_INSTRUCTIONS FOR THE TASK_
List every R package that the Lemur catta tutorial below loads with library().

_EXTRACT TO READ_
________________

Lemur catta tutorial
Author: Arman Pili with additional edits by Chihjen Ko
This is an example script that can be used for developing your own data processing workflows. The script takes you through the process of downloading, visualizing and cleaning GBIF-mediated data. Remember that this script is only a tool and that, ultimately, it is you the user to ensure that the data is fit for purpose.
You can download the R Markdown document for your own use here - Lemur catta project. You will be redirected to another page. Right click and "Save as…" to save the file to your hard drive. (If you save it as an .Rmd file instead of a .txt file you will benefit from the additional functionality that comes with that format when you open it in RStudio).
As new data is added to the GBIF Index, the results, counts, and images shown below may differ from yours. |
Packages
The following packages will be needed:
#notes
library(rgbif) #for downloading datasets from gbif
library(countrycode) #for getting country names based on countryCode important
library(sf) #for manipulating downloaded maps
library(terra) #for spatial data analysis
library(rnaturalearth) #for downloading maps
library(rnaturalearthdata) #vector data of maps
library(tidyverse) #for tidy analysis
library(CoordinateCleaner) #for quality checking of occurrence data
The scenario
We are interested in a species of a country (Madagascar) and want to learn about its presence in the GBIF data space. We will first prepare maps for presentation. We will then download data and plot them on the maps. We will also try to adjust the data (cleaning) and see the difference plotted.
Through the process, you will learn the techniques for examining the downloaded data and ways to tweak them.
Downloading data from GBIF
Now we are going to download data of a species from GBIF. Here we want the data about the Ring-Tailed Lemur (Lemur catta). We need to first determine the ID of the species in the GBIF index, as names alone can sometimes be ambiguous.

________________

_GIVEN INFORMATION_
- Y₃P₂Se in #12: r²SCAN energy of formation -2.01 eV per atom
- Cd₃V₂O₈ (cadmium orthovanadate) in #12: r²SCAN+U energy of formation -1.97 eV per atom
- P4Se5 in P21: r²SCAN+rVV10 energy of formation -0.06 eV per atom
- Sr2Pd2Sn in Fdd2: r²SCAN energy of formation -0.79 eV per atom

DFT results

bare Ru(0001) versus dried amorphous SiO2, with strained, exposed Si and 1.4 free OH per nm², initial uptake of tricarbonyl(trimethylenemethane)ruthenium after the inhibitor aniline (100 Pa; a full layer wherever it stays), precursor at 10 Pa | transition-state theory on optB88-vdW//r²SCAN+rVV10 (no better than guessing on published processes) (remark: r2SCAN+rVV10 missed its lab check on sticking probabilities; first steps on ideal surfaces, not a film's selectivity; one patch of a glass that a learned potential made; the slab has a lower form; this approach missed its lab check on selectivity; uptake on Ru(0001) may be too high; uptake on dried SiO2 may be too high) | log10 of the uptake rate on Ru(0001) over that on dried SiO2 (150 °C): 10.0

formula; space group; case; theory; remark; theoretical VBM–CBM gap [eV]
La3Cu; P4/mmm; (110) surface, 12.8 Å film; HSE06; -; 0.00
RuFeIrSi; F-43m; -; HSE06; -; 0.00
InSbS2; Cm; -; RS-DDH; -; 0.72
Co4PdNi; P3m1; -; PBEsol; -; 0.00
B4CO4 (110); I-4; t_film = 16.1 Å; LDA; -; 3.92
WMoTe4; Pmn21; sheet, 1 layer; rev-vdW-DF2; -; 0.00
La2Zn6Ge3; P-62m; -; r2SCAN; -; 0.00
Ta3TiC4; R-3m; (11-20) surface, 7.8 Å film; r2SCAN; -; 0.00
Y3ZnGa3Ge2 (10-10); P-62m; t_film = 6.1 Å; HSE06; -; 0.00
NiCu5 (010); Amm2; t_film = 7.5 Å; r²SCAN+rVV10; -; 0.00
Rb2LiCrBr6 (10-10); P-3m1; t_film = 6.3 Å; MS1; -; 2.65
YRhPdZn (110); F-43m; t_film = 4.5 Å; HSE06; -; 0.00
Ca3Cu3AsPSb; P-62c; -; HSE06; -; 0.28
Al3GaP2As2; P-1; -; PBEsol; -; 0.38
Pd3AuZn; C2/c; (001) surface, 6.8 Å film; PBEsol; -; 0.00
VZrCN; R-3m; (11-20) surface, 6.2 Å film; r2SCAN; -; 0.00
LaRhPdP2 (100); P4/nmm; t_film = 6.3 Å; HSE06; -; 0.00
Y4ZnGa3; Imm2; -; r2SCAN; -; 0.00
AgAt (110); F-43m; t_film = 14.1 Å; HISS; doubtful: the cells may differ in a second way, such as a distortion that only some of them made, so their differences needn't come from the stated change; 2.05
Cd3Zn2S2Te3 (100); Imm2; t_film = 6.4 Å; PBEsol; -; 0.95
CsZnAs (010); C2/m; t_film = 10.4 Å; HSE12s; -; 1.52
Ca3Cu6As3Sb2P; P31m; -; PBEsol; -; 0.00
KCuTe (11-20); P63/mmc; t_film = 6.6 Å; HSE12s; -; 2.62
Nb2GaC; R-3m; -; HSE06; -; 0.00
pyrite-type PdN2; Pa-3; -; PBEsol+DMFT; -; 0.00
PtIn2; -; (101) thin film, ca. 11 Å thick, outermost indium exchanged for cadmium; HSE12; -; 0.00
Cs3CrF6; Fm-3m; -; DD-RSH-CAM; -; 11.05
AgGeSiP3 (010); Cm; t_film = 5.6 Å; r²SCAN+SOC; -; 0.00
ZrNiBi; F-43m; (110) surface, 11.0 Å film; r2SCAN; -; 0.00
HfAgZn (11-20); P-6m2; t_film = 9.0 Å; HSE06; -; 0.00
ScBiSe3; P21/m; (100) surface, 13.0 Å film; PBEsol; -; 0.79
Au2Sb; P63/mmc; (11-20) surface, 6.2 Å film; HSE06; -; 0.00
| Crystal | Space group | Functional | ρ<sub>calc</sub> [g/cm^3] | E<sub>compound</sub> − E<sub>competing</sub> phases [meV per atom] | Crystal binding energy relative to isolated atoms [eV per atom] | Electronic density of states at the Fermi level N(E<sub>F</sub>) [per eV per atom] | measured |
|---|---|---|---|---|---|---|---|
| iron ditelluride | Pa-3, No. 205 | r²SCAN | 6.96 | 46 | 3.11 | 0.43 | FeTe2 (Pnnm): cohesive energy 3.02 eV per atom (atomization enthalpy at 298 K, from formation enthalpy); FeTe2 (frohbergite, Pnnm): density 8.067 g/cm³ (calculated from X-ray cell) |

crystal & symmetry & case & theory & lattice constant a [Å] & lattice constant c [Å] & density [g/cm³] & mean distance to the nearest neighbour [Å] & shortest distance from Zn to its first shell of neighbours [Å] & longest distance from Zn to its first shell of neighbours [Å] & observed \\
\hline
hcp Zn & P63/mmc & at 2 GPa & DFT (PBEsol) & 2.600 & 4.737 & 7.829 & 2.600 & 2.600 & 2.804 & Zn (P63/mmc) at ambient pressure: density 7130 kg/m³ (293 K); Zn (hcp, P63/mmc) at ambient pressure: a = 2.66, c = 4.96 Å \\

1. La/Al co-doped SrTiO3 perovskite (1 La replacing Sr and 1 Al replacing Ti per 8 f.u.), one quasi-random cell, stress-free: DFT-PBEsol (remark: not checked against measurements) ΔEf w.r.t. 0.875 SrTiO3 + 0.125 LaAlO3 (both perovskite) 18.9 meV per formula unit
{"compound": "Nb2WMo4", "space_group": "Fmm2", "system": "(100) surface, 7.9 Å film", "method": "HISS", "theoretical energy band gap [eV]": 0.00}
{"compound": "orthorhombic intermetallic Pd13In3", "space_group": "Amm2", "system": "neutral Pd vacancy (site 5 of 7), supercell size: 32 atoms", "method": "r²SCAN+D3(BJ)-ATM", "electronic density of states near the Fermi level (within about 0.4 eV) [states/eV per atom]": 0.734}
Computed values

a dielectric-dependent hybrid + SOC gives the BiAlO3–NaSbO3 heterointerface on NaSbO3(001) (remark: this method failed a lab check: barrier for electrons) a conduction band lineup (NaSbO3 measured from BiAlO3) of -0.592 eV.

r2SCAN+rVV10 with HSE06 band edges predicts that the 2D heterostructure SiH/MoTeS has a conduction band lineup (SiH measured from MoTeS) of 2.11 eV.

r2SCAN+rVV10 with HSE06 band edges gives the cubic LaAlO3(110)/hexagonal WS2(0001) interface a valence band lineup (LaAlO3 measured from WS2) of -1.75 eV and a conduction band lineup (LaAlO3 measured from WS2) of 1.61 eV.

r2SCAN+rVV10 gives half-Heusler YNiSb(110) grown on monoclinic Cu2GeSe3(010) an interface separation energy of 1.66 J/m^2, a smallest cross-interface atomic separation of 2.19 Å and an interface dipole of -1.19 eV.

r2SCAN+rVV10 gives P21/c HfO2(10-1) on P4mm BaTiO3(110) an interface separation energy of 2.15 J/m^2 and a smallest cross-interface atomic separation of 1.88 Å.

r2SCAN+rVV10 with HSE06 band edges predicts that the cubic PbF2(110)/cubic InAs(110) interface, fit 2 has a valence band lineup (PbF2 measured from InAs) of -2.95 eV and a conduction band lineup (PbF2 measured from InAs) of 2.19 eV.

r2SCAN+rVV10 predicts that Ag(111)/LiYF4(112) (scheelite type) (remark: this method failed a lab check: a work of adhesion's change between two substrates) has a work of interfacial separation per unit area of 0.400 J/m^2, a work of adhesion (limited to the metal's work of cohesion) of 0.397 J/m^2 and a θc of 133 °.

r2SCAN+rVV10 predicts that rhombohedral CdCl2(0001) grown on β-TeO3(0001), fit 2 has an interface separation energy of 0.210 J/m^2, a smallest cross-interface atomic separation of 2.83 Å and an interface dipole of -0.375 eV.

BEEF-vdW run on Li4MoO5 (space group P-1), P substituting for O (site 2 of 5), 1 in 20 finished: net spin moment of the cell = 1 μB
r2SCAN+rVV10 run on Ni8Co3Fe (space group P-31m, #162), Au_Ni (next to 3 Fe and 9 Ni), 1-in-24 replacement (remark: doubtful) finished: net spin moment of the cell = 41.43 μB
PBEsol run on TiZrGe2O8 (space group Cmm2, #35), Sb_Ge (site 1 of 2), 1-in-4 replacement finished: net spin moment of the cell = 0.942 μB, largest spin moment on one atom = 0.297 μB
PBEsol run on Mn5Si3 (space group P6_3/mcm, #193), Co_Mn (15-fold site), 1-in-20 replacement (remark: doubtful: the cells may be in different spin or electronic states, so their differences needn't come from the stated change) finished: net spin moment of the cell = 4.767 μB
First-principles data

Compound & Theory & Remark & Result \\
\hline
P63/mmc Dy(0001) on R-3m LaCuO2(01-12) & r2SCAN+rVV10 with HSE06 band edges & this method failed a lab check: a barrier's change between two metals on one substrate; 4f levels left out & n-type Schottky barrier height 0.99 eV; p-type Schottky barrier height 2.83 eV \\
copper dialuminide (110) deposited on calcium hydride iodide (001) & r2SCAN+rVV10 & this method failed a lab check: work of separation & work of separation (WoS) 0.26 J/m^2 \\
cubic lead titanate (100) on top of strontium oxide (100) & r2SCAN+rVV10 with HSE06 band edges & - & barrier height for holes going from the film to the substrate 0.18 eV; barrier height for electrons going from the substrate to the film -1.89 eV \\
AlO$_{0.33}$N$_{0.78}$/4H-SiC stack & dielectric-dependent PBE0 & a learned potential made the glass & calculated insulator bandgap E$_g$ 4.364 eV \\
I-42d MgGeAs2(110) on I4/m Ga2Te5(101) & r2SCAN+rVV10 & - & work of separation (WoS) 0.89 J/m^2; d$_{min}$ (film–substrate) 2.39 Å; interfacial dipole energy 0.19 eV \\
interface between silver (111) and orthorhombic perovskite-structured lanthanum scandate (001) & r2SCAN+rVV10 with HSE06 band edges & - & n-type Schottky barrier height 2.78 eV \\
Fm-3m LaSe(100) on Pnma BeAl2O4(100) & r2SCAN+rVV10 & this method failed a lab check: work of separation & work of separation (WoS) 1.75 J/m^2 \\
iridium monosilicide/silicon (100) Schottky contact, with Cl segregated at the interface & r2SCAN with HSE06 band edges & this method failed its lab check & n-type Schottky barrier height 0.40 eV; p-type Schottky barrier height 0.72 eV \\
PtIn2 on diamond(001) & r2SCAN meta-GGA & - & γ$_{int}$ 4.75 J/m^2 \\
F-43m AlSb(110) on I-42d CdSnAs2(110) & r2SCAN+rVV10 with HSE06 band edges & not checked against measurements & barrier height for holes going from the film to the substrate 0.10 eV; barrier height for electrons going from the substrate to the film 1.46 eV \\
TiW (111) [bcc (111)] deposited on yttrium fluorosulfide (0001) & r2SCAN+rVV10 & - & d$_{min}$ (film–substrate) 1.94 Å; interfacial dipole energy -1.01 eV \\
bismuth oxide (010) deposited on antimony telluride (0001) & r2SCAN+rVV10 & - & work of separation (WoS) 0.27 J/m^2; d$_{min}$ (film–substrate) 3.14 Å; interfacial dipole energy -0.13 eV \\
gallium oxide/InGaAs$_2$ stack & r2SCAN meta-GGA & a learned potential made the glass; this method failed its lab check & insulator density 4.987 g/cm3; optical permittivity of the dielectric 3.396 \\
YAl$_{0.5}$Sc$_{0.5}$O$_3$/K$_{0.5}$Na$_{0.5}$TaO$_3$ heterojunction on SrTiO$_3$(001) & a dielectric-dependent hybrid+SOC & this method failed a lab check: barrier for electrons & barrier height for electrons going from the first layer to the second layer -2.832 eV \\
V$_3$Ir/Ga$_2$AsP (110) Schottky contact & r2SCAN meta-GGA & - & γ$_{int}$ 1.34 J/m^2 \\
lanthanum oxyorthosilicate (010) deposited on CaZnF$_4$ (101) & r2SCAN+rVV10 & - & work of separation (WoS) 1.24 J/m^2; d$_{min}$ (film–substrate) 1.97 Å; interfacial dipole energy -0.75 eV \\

________________

_RESULT BELOW_
rgbif, countrycode, sf, terra, rnaturalearth, rnaturalearthdata, tidyverse, CoordinateCleaner